The start of any new project normally weighs up questions such as “What’s the expected ROI (return on investment) of this project?” or “If we provide this feature, what’s the increase in cost going to be?”. These are excellent questions. But how do you answer these when it comes to maintenance? What do you do when you have a piece of software that works, but has not been worked on in years?

That old faithful, the thing that keeps the lights on while the rest of your company is trying to think of new ways to innovate and increase your gross margins. She was there making you money when that last idea only boosted MAU (monthly active users) by 1%, but cost 5 times more to implement. You didn’t have time to update to the latest LTS (long term support) but you got that new feature out on time. Onto the next idea, and on it goes until you are so far behind it’s now going to take longer to update. But what’s the return on investment of updating software?

Keeping software up to date is easy when all you have to do is bump the version number, but when it requires a code change, there never seems to be a good time to do it. How do you tell your product team that you need time to update software so you can’t work on that new feature they want?

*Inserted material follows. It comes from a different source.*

With LDA on r2SCAN+rVV10 geometries, we obtain for a substrate-free HfO<sub>2</sub> film 6 cation layers thick, cut parallel to the (100) plane of the monoclinic P21/c crystal (with 1 HF taken up on each face per 27 Å² cell) (remark: not checked against measurements) a surface energy σ (mean of both faces, relative to the crystal and free HF at 0 K) of 0.51 J/m^2, an energy with respect to the bulk monoclinic (P21/c) phase and isolated HF at 0 K of 142.8 meV per cation and an E<sub>ads</sub> per HF on the clean slab (negative if exothermic) of -2.598 eV. Calculations on the reaction Si-CH3 + HCl → Si-Cl + CH4 of one molecule with one Si-CH3 bond in porous OSG (SiCOH) with CH3/Si = 2/3 (Si<sub>27</sub>C<sub>18</sub>O<sub>45</sub>H<sub>54</sub> cell) (at one 1.84 Å bond picked for a low transition state, with the attacked Si bonded to O at 1.62, O at 1.62, O at 1.63 and C at 1.84 Å, and the leaving C to 3 H and 1 Si at angles of 111°, 111° and 112° to the bond) with PBE0-D3(BJ) on r2SCAN+rVV10 geometries (remark: not checked against measurements; the glass is a bond-switching model) yield a relative energy ΔE of the reactant complex (free gas + empty glass = 0) of -0.39 eV. With r2SCAN on r2SCAN+rVV10 geometries, we obtain for the reaction P-O + H2O → P-OH + H-O of one molecule with one P-O bond in P-doped silica glass (PSG, atomic P/Si = 1/8, Si<sub>32</sub>P<sub>4</sub>O<sub>74</sub> supercell) (at one 1.58 Å bond picked for a low transition state and for a low product, with the attacked P bonded to 4 O, and the leaving O to 1 P and 1 Si at an angle of 147° to the bond) (remark: not checked against measurements; the glass is a bond-switching model) a relative energy ΔE of the reactant complex (free gas + empty glass = 0) of -0.37 eV. With HSE06 on r2SCAN+rVV10 geometries, we obtain for polar Pca2₁ ZrO<sub>2</sub> with cation-site Al and anion-site F fractions of 6.25% and 3.12% respectively (stress-free, one quasi-random Zr30Al2O62F2 cell, uniform polarization reversal with the polar and spacer layers swapping roles) a calculated band gap (at the transition state) of 5.72 eV. Calculations on the gas-phase dissociative ionization e⁻ + CuF(dmap) → CuF⁺ + dmap + 2 e⁻ (dmap: 1-dimethylamino-2-propoxo) with ωB97M-V//ωB97X-D3(BJ) (remark: not checked against measurements) yield a 0 K thermochemical limit for the reaction of 13.75 eV. With transition-state theory on optB88-vdW//r2SCAN+rVV10, we obtain for RuO4 adsorbed on a full inhibitor layer of acetic acid (bound by AcOH + NH2* → C2H3O2* + NH3; 4.3 per nm²) on amorphous Si<sub>3</sub>N<sub>4</sub>, surface groups: 4.3 NH<sub>2</sub>/nm² + 4.3 NH/nm² (1.16 nm² cell, gas at 10 Pa) (remark: not checked against measurements; one patch of a glass that a learned potential made; the slab has a lower form; with estimated vibrations) a common logarithm of the fraction of sites occupied by the intact molecule at equilibrium at 250 °C, disregarding reactions of -5.3. Calculations on a W-on-Si substitution in 4H-silicon carbide (on the 2a site with 4 C neighbours at a mean 1.88 Å) with HSE06 yield a W–C nearest-neighbour bond length for charge +2 of 1.94 angstrom, a W off-site displacement, q = +2 of 0.05 angstrom, a W–C nearest-neighbour bond length for charge +1 of 1.98 angstrom, a W off-site displacement, q = +1 of 0.07 angstrom, a W–C nearest-neighbour bond length for charge 0 of 2.01 angstrom and a W off-site displacement, q = 0 of 0.13 angstrom. With PBEsol on rescaled r2SCAN geometries, we obtain for a free-standing (110) slab, 1.84 nm thick, of tetragonal CuAl<sub>2</sub> (copper dialuminide) (space group I4/mcm, tetragonal) (17 atomic layers, both faces Al-terminated and cut 1.35 Å above the next Al layer, with 4.9 N atoms/nm² adsorbed in an ordered layer on the top face, 300 K, current along [001]) (remark: not checked against measurements) a width-normalized ballistic conductance at ΔE<sub>F</sub> = -0.2 eV of 15.0 G₀/nm, a width-normalized ballistic conductance at ΔE<sub>F</sub> = -0.1 eV of 15.3 G₀/nm, a width-normalized ballistic conductance at ΔE<sub>F</sub> = +0.1 eV of 14.7 G₀/nm and a width-normalized ballistic conductance at ΔE<sub>F</sub> = +0.2 eV of 14.2 G₀/nm. With RPBE//rev-vdW-DF2, we obtain for the elementary step CH<sub>2</sub>NH<sub>2</sub>* + * → CH<sub>2</sub>* + NH<sub>2</sub>* on Si-terminated NbSi<sub>2</sub>(10-12) a barrier height from the adsorbed reactant to the transition state of 1.19 eV. Calculations on P migration by the interstitial mechanism in NiSi (space group Pnma) (at rest P takes a site of Ni and pushes that atom out, at the highest saddle for diffusion along [010], P next to 4 Si and 6 Ni) with r²SCAN (remark: rough, from a coarse k-mesh) yield a trace of the relaxation volume tensor of 16.1 Å3. Calculations on the reaction O-Hf(NEtMe)3* + H2O2 → O-Hf(NEtMe)2(OOH)* + HNEtMe (co-reactant's ligand exchange; following O-H* + Hf(NEtMe)4 → O-Hf(NEtMe)3* + HNEtMe; the grafted Hf is bonded to one O and one OH of the surface) on alpha-cristobalite SiO<sub>2</sub> (101) surface, single silanol coverage 4.9 /nm² (1.63 nm² cell) with HSE06-D3(BJ)//r2SCAN+rVV10 (remark: r2SCAN+rVV10 missed its lab check on barriers; a barrierless path may exist) yield an activation energy from the adsorbed state of 0.23 eV, a ΔE‡ measured from the infinitely separated reactants of -0.52 eV, an E<sub>b</sub>,rev referenced to the adsorbed products of 0.64 eV and an overall kinetic barrier for reaction and desorption (largest cumulative climb between any state and a later one) of 0.61 eV. Calculations on Si-terminated tetragonal MoSi<sub>2</sub>(112) with subsurface interstitial H (the most weakly bound atom of an adsorbed layer of 9.7 H atoms/nm² (8 per cell), with the others left on the surface, most stable site up to 2.15 Å deep) with rev-vdW-DF2 yield a largest shift in a host atom's position caused by all hydrogen atoms in the cell of 0.59 angstrom and a host-lattice strain energy per cell due to all H atoms of 0.75 eV.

No, patching a security vulnerability isn’t going to increase revenue, but it may stop a future attack IF we are ever attacked. Once a piece of software is deployed in the wild, we don’t think about how long it’s going to be there for, nor do many teams have the amount of people it requires to support that software. As long as it’s running and making us money, it’s sunshine and rainbows and onto the next piece of work that will make us more money.

Maintenance is the hidden cost that increases every year you have software running. It doesn’t just accumulate by itself, it’s every new feature you add increases the cost of maintenance, every LTS version you miss adds to the debt. Until you can’t pay the bill anymore. Now to update, it’s going to take an entire team of engineers months to catch up. How much money is that going to make us this quarter? Nothing? It’s only going to do what it already does? Who is going to approve that?

Most businesses don’t have the same resources as big tech. They don’t have an enormous engineering arm that can support and develop new features. They all too easily fall into the trap of coming up with a new idea, after a new idea. Develop it. Release it, move on to the next idea. As businesses grow and develop new products, that maintenance debt just gets bigger and bigger.

Instead of asking what’s next when completing a new feature or product. We should be asking. How do we support and maintain this? Most LTS languages have a release schedule, this means that even before a new LTS is released, you can schedule in the required maintenance. New tools are also available, like Dependabot which will bump a new version for you, package managers even have audit commands to shame you into updating your software. There is never going to be a good time for maintenance. So do it now.

Key Takeaways

  • It’s hard to put an ROI on maintenance, or attributing a cost to not doing maintenance.
  • As we leave software running without updates, we begin to accrue technical debt.
  • The more technical debt you have, the longer it takes to make changes or improvements to that software.
  • Microservices offer an easy out, you can replace outdated modules of software easier than replacing a monolith.
  • There are tools out there that help you keep software up to date.